The company, which makes a range of small (typically hand-held) projection devices, offered $3 million worth of shares at $1.25 each, while a further $1 million was raised via two large investors. But the company’s shares listed at 80c and dropped a further 36c yesterday to close at 44.5c.
But chief executive Luceille Outhred believes the first-day slump was the result of a number of long-term investors exiting the business. Digislide was formed in 2003 through the acquisition of two early-stage technology companies, with the investors in these companies given Digislide shares.
Outhred says a number of these investors called prior to the float to explain they needed to sell.
“We fully appreciated that some people had school fees and some people have lost jobs. They needed to sell and they sold,” she says.
For Outhred, even managing to list is an achievement, given the problems that the company has getting its listing through during the biggest financial crisis in decades.
“It was a nice end to the period time that we’ve been living through. It was painfully slow and we had to watch very carefully that we didn’t slip back into the deep dark trough that was happening in the world,” says Outhred.
“It was certainly very satisfying for the founders and our shareholders.”
The company has three main revenue sources: manufacturing devices under its own brand; embedding its technology in laptops, mobile phones and other electronic devices; and intellectual property licensing.
While revenue remains low – just $1.6 million in 2007-08 according to the company’s prospectus, with $1.5 million coming from Government grants – Outhred says the company’s potential is huge.
She says the mobile display market which Digislide is aiming at is worth over $US300 billion and the company is already working with mobile phone companies and computer manufacturers, including Chinese group Haier.
“Any one deal in one segment would blow projections into ridiculous proportions.”
Outhred says two mobile phone manufacturers have already put projection technology into phones, although quality remains an issue. However, the company Digislide works with hopes to release a phone with embedded projection technology in late 2010 or early 2011. Laptops embedded with projection technology could be released on a similar timeframe.
In July 2008, Digislide and Haier displayed a laptop with projector embedded at a Chinese technology show.

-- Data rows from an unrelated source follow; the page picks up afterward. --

C -2.321 7.285 12.867
H -2.993 11.58 12.877
H -0.474 8.292 13.333
C -1.639 3.1 13.408
C -3.056 3.669 13.422
H -3.187 6.859 13.407
C -1.273 7.755 13.876
H -3.05 4.628 13.973
H -0.393 5.787 13.987
H -1.01 10.77 14.008
H 0.316 1.291 14.348
H -4.373 9.147 14.367
H -1.723 8.496 14.564
C -0.644 6.614 14.679
H 1.315 7.506 14.71
C -1.114 2.86 14.826
C 0.288 2.263 14.867
H 1.569 5.082 15.326
H -1.818 2.192 15.354
H -1.128 3.815 15.381
H -1.386 6.199 15.388
C 0.626 7.02 15.426
H 0.636 2.1 15.9
H -2.033 12.944 16.018
C 1.358 5.853 16.09
H 0.387 7.787 16.188
H 0.695 5.372 16.833
C -2.723 12.502 16.756
H -2.207 11.649 17.225
H -2.902 13.26 17.536

A slab (24 Al, 16 C, 36 H and 38 O atoms), relaxed in rev-vdW-DF2 with the first 15 atoms held:
114
Lattice="1.7966 12.4468 0 -4.4914 1.5559 0 0 0 36" pbc="T T F"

Outhred says the feedback was good and while the deal with Haier is only a development venture at this stage, it is proof that these technologies are being actively pursed by big companies.
She says the extra capital provided through the float will allow Digislide to speed up its development, simply be giving it the resources to pursue more than one opportunity at once.
“It enables us to do things in parallel where we’ve had to do them in sequence.”